- **Your objective**:
When the line containing "hafnium tin selenide" is reached, include it and end there; set down verbatim every line before it, starting at the top of the records.

Given records Start Marker

First-principles data

LuIn2Ga [P4/mmm] by RPBE -> lowest q = 0 optical phonon frequency ν_opt (minus sign if imaginary) 77.14 1/cm
In4GaAl2Sb7 [R3m] by MACE-MPA-0 (machine-learned potential) -> lowest q = 0 optical phonon frequency ν_opt (minus sign if imaginary) 21.14 1/cm
PbCd2S3 [Cmmm] by WC -> lowest q = 0 optical phonon frequency ν_opt (minus sign if imaginary) -108.0 1/cm
Sr3PCl3 [Pm-3m], on the lattice of Ca3PCl3 by PET-OMat-S (machine-learned potential) -> lowest q = 0 optical phonon frequency ν_opt (minus sign if imaginary) -33.42 1/cm
LaYTa2O8 [P2] by SevenNet-l3i5 (machine-learned potential) -> lowest q = 0 optical phonon frequency ν_opt (minus sign if imaginary) 94.97 1/cm
CuAu-ordered In0.5Ga0.5Sb [P-4m2], (001) plane strained biaxially by +2% by PET-OMAD-S+D3(BJ) (machine-learned potential) -> lowest q = 0 optical phonon frequency ν_opt (minus sign if imaginary) 38.59 1/cm
CrC [P-6m2], on the lattice of WC by MACE-MPA-0 (machine-learned potential) -> lowest q = 0 optical phonon frequency ν_opt (minus sign if imaginary) 166.3 1/cm
Cd2ZnSeTe2 [P3m1] by GGA-PBE -> lowest q = 0 optical phonon frequency ν_opt (minus sign if imaginary) 26.89 1/cm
First-principles data

formula & symmetry & system & method & result \\
\hline
hafnium tin selenide HfSn3Se8 & Cm & - & PBE+D3(BJ) & average distance between Se and its 3 nearest neighbours 2.720 angstrom \\
AlVSe2S2 & Pm & 1 + 1 superlattice & PBE+D3(BJ) & average distance between Se and its 3 nearest neighbours 2.530 angstrom; average distance between S and its 3 nearest neighbours 2.338 angstrom \\
TaInSeS & Pmc21 & 2 + 2 superlattice & DFT-PBEsol & average distance between Se and its 3 nearest neighbours 2.569 angstrom \\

* (10-14) YPtAs surface (P63/mmc), outermost layer PtAs, subsurface PtAs and 4 Y: DFT-r2SCAN displacement of surface arsenic atoms away from the middle of the slab -0.04 Å, displacement of surface platinum atoms away from the middle of the slab -0.49 Å
* Y2RhSi3 (P63/mmc), (10-10) surface, ending in half a plane of Y over Y: DFT-r2SCAN displacement of surface yttrium atoms away from the middle of the slab -0.25 Å
* (10-11) Ba3OS2 surface (P-3m1), outermost layer a half-occupied layer of O, subsurface Ba: r²SCAN+rVV10 displacement of surface oxygen atoms away from the middle of the slab -0.96 Å
* (010) Cs2Ni(NO3)4 surface (P-1), outermost layer a half-occupied layer of O, subsurface a half-occupied layer of O, a half-occupied layer of O, N, a half-occupied layer of O and N: r²SCAN+U displacement of surface oxygen atoms away from the middle of the slab -0.72 Å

Calculated properties

r²SCAN shifted to the HSE06 gap with spin–orbit coupling run on BiSF [P63mc] finished: refractive index at 589 nm (E ⊥ c) = 3.15, refractive index for 589 nm light polarised parallel to the c-axis = 3.44
r²SCAN+rVV10 run on He [Fm-3m] finished: effective mass of electrons = 1.50 mₑ
DFT (r2SCAN) run on LuPd2Si2 [I4/mmm] finished: R at λ = 450 nm = 44 %, R at λ = 550 nm = 53 %, R at λ = 633 nm = 59 %, R at λ = 650 nm = 60 %
DFT (r2SCAN) run on AgBiOF2 [Cmcm] finished: calculated E_g^dir (with SOC) = 1.55 eV
r²SCAN+rVV10 run on W3MoSe2S6 [P-6m2] finished: energy above the ground-state hull = 26 meV per atom, cohesive energy = 5.44 eV atom⁻¹, crystallographic density D_x = 7.38 g/cm³, SOC-corrected formation energy = -0.831 eV atom⁻¹
DFT (r2SCAN) run on La2Rh2Ga [Immm] finished: mean atoms-in-molecules (AIM) basin volume for La = 22.1 Å³, mean atoms-in-molecules (AIM) basin volume for Rh = 23.3 Å³, mean atoms-in-molecules (AIM) basin volume for Ga = 19.5 Å³
DFT (r2SCAN) run on PrSiP3 [Pna2_1] finished: ratio of bulk to shear moduli (K/G) = 1.53, P-wave velocity V_P = 5.58 km/s, shear sound velocity = 3.30 km/s, average speed of sound = 3.65 km/s, Debye temperature = 390 K, glass limit of κ_lat = 0.87 W/m·K
r²SCAN+U run on Hg4NiF10 [C2/m] finished: energy above the ground-state hull = 62 meV per atom, crystallographic density D_x = 8.58 g/cm³, SOC-corrected formation energy = -1.684 eV atom⁻¹
r²SCAN+U shifted to the HSE06 gap run on V6O7F5 [P1] finished: refractive index in the long-wavelength limit = 2.35, high-frequency dielectric constant = 5.51, index of refraction at 589 nm = 2.61, long-wavelength Δn = 0.448, 589 nm birefringence = 0.275, direct optical absorption onset E_onset at 1 μm⁻¹ = 1.93 eV
r²SCAN shifted to the HSE06 gap run on Ce2N2Se [P6_3/mmc] finished: calculated excess of the optical onset over the energy gap = 0.22 eV, direct optical absorption onset E_onset at 10 μm⁻¹ = 2.18 eV, direct absorption coefficient at 589 nm = 1.1 per μm, ideal solar cell efficiency for a 0.5 μm thick absorber with direct absorption only = 19.9 %
r²SCAN+rVV10 run on C13H13CuN3O3 [P2_1] finished: slope of E_g versus pressure = -134 meV/GPa, calculated volumetric deformation potential of the energy gap = 1.64 eV, calculated volume deformation potential of the minimum direct band gap = 1.85 eV, hydrostatic bulk modulus = 12.2 GPa
DFT (r2SCAN) run on Pd9Al2Sb [P4/mmm] finished: real permittivity ε′ at 633 nm = -6.2, dielectric loss factor ε″ at 633 nm wavelength = 30
DFT (r2SCAN) run on ScCr6Ge6 [Amm2] finished: compression modulus = 90 GPa
r²SCAN+U run on Rb2CoF6 [Fm-3m] finished: average Bader charge of Rb = 0.93 e, average Bader charge of Co = 1.98 e, average Bader charge of F = -0.64 e
DFT (r2SCAN) run on Cs3PoF8 [I-42m] finished: Fermi-level DOS including spin-orbit effects = 0.04 per eV per atom
r²SCAN+rVV10 run on C10H12F6FeN4O6S2 [P-1] finished: average Bader charge of Fe = 1.60 e, average Bader charge of C = 0.78 e, average Bader charge of O = -1.39 e, average Bader charge of N = -1.39 e, average Bader charge of H = 0.13 e, average Bader charge of S = 3.50 e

Calculated properties

crystal	space group	system	method	result	measured
trigonal Sr3NbSn2O9	P-3m1	using the Ba3NbSn2O9 cell parameters	r²SCAN	density of electronic states g(E) within roughly 0.4 eV on either side of the Fermi level 0.310 states/eV per atom	-
orthorhombic YInO3	Pnma	-1.5% (001) biaxial strain	r2SCAN+D3(BJ)-ATM	volume 12.6 Å^3/atom	unstrained YInO3 (P63cm): volume 13.86 Å³/atom (diffraction)
monoclinic Tl2PbI4	C2/m	-	AM05	enthalpy of formation -0.82 eV per atom	-
trigonal PtZr2S3Se3	P3m1	-	SCAN+rVV10	volume 22.8 Å^3/atom	-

Given records End Marker

- **Reply to the task**:
First-principles data

LuIn2Ga [P4/mmm] by RPBE -> lowest q = 0 optical phonon frequency ν_opt (minus sign if imaginary) 77.14 1/cm
In4GaAl2Sb7 [R3m] by MACE-MPA-0 (machine-learned potential) -> lowest q = 0 optical phonon frequency ν_opt (minus sign if imaginary) 21.14 1/cm
PbCd2S3 [Cmmm] by WC -> lowest q = 0 optical phonon frequency ν_opt (minus sign if imaginary) -108.0 1/cm
Sr3PCl3 [Pm-3m], on the lattice of Ca3PCl3 by PET-OMat-S (machine-learned potential) -> lowest q = 0 optical phonon frequency ν_opt (minus sign if imaginary) -33.42 1/cm
LaYTa2O8 [P2] by SevenNet-l3i5 (machine-learned potential) -> lowest q = 0 optical phonon frequency ν_opt (minus sign if imaginary) 94.97 1/cm
CuAu-ordered In0.5Ga0.5Sb [P-4m2], (001) plane strained biaxially by +2% by PET-OMAD-S+D3(BJ) (machine-learned potential) -> lowest q = 0 optical phonon frequency ν_opt (minus sign if imaginary) 38.59 1/cm
CrC [P-6m2], on the lattice of WC by MACE-MPA-0 (machine-learned potential) -> lowest q = 0 optical phonon frequency ν_opt (minus sign if imaginary) 166.3 1/cm
Cd2ZnSeTe2 [P3m1] by GGA-PBE -> lowest q = 0 optical phonon frequency ν_opt (minus sign if imaginary) 26.89 1/cm
First-principles data

formula & symmetry & system & method & result \\
\hline
hafnium tin selenide HfSn3Se8 & Cm & - & PBE+D3(BJ) & average distance between Se and its 3 nearest neighbours 2.720 angstrom \\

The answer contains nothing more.